We have to make sure that it is the exact same OpOperand and not two different ones of the same op. Otherwise, things could break around bufferization of InsertSliceOp etc.

950

Sorry, I can no longer see which line of code this comment is associated to.

Wrt. to lastWrite, there may be multiple in the case of branches. Whatever analysis we do here, stays the same. It just has to be done (and hold) for every lastWrite that we found (llvm::all_of).

952

I did not come across any other cases in our current examples, so I think we are good here.

Note, these are cases in which there is no conflict. Even if we miss a case, bufferization will work correctly. It may just introduce unnecessary copies.

1086

I merged the isOpBetween function back into the caller. Makes it easier to follow the flow of the function. Thinking about double negations etc. just adds unnecessary complexity.

In summary, what we are looking for: There is *no* conflict, if:

  • properlyDominates(readingOp, conflictingWritingOp)
  • or properlyDominates(conflictingWritingOp, writingOp)

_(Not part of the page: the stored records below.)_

Zn3STe2 (space group C222)
functional: DFT (r2SCAN)
formation energy: -0.48 eV/atom

Ca2MgPt4Ge3 (space group P-4m2)
functional: r2SCAN+SOC
remark: doubtful: it includes the strain energy of another functional's geometry
formation energy: -0.85 eV/atom

LiMnAu4Zn2 (space group P4/mmm), cell parameters taken from MnFeAu4Zn2
functional: PBEsol+DMFT
largest lasting moment of a d shell in the paramagnet: 3.750 μB
largest instantaneous moment of a d shell: 3.844 μB

CuCoCl3 (space group Cmc21)
functional: r2SCAN+D3(BJ)
largest spin moment on one atom: 2.523 μB

YAgSSe (space group P21), pressure: 4 GPa
functional: DFT (r2SCAN)
volume: 21.9 Å³/atom

CdAg4As2 (space group R-3m)
functional: DFT-LDA
density of states within about 0.2 eV of the Fermi level: 0.206 states/eV per atom

FeCuC5N6O (space group I4mm), +1.6% biaxial strain in (110), no Poisson relaxation
functional: hybrid DFT (HSE06)
calculated band gap: 3.90 eV

Ca2Fe2Cu (space group Immm)
functional: DFT (r2SCAN)
remark: not the ground state
bulk modulus: 44 GPa

SrSc2HfO6 (space group P4/mmm)
functional: DFT (PBEsol)
volume: 12.4 Å³/atom

Lu3O8 (space group P-62m), cell parameters taken from U3O8
functional: LDA+U
density of states within about 0.4 eV of the Fermi level: 1.652 states/eV per atom

C2As2F12N2Te4 (space group P21/c)
functional: HSE06+D3
shortest distance from N to its first shell of neighbours: 1.153 Å
longest distance from N to its first shell of neighbours: 1.153 Å

Sn3Te4 (space group C2/m), pressure: 4.5 GPa
functional: optB88-vdW
calculated band gap: 0.00 eV

Rb2BaPtO4 (space group I-4m2)
functional: DFT (PBEsol)
volume: 18.2 Å³/atom

AgAlGeO4 (space group I-4), I-4 order with 33% unlike pairs
functional: HSE12s
calculated band gap: 2.73 eV

NiB4 (space group R-3m)
functional: PET-OMat-S (machine-learned potential)
formation energy: 0.01 eV/atom

Ba2IrAu (space group R3m), +2.4% biaxial strain in the (0001) plane
functional: DFT (r2SCAN)
mean Fermi velocity: 2.146 10⁵ m/s
mean in-plane stress, positive in tension: 2.056 GPa

Nb2Mo5 (space group I4/mmm), +1.6% axial strain in the [110] direction
functional: AM05
calculated band gap: 0.00 eV

Sc2NbSb (space group P4/mmm)
functional: DFT-LDA
remark: doubtful: it includes the strain energy of another functional's geometry
formation energy: -0.37 eV/atom

V3Co2 (space group C2/c)
functional: DFT (r2SCAN)
density of states within about 0.2 eV of the Fermi level: 1.142 states/eV per atom

S (space group P41212), at 4 GPa
functional: HSE06+D3(BJ)
remark: doubtful
density of states within about 0.2 eV of the Fermi level: 0.310 states/eV per atom

Ru2CuAl4 (space group R-3m)
functional: DFT (PBEsol)
density of states within about 0.2 eV of the Fermi level: 0.279 states/eV per atom

Y3ScO6 (space group R-3)
functional: DFT-LDA
calculated smallest direct gap: 4.486 eV

Cu6BiSn (space group P-6m2)
functional: DFT (r2SCAN)
volume: 15.0 Å³/atom

Sr4NbSb3O14 (space group Cm), -2% biaxial strain in the (001) plane
functional: DFT (PBEsol)
energy relative to the unstrained cell: 10.29 meV/atom
mean in-plane stress, positive in tension: -5.763 GPa

M'-LuTaO4, (100) in-plane biaxial strain of +2%
functional: DFT (r2SCAN)
lattice constant a: 5.009 Å
lattice constant b: 5.531 Å
lattice constant c: 5.356 Å
density: 9.449 g/cm³
mean distance to the nearest neighbour: 1.979 Å
shortest distance from Lu to its first shell of neighbours: 2.245 Å
measured: LuTaO4 (M'-type fergusonite, P2/a, P2/c): a = 5.237, b = 5.424, c = 5.058 Å (ceramic, P2/a setting, powder XRD, on the paper's own axes); unstrained LuTaO4 (phase not stated): density = 9.75 g/cm³

Sn4SSe2Te (space group P4/mmm)
functional: DFT (PBEsol)
formation energy: -0.38 eV/atom

RhSn (space group P213)
functional: DFT (PBEsol)
calculated band gap: 0.00 eV

TaO2 (space group I41/a)
functional: DFT (r2SCAN)
highest zone-centre vibration of the computed cell: 789.5 cm⁻¹

Co3CuNi2 (space group P3m1)
functional: DFT (r2SCAN)
density of states within about 0.2 eV of the Fermi level: 0.831 states/eV per atom
spin polarisation near the Fermi level: -67.55 %
largest spin moment on one atom: 1.869 μB

BaRh3Zn2 (space group P6/mmm), -3.6% biaxial strain in (0001), no Poisson relaxation
functional: hybrid DFT (HSE06)
energy relative to the unstrained cell: 40.31 meV/atom
mean in-plane stress, positive in tension: -10.87 GPa

Zr4AlIn (space group Cm)
functional: r2SCAN+rVV10
remark: doubtful: it includes the strain energy of another functional's geometry
formation energy: -0.38 eV/atom

CoPt7 (space group Fm-3m), (001) in-plane biaxial strain of -1%
functional: DFT (PBEsol)
spin polarisation near the Fermi level: -33.13 %
largest spin moment on one atom: 2.061 μB
magnetocrystalline anisotropy per volume (positive for an easy axis): 0.301 MJ/m³
orbital moment of the most magnetic element: 0.024 μB
energy relative to the unstrained cell: 3.224 meV/atom
mean in-plane stress, positive in tension: -3.584 GPa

Let's not think about "in-between" or "maybe in-between". Instead, think of situations when there is no conflict.

Lessons learned:

  1. We should use properlyDominates instead of dominates. The case where the two ops are the same need special rules (e.g., has to be the exact same use).
  2. Do not use !dominates or !properlyDominates. This gets tricky when two ops are in two different branches. However, if properlyDominates(A, B) says true, we can be certain that A is before B, regardless of the absence or presence of branches. In our code, this is always the safe solution. Worst case, even if we miss a case, we do not continue and report something as a conflict that should not be a conflict.
nicolasvasilache accepted this revision.Oct 14 2021, 7:11 AM

Great, thanks!

This revision is now accepted and ready to land.Oct 14 2021, 7:11 AM
This revision was landed with ongoing or failed builds.Oct 14 2021, 6:32 PM
This revision was automatically updated to reflect the committed changes.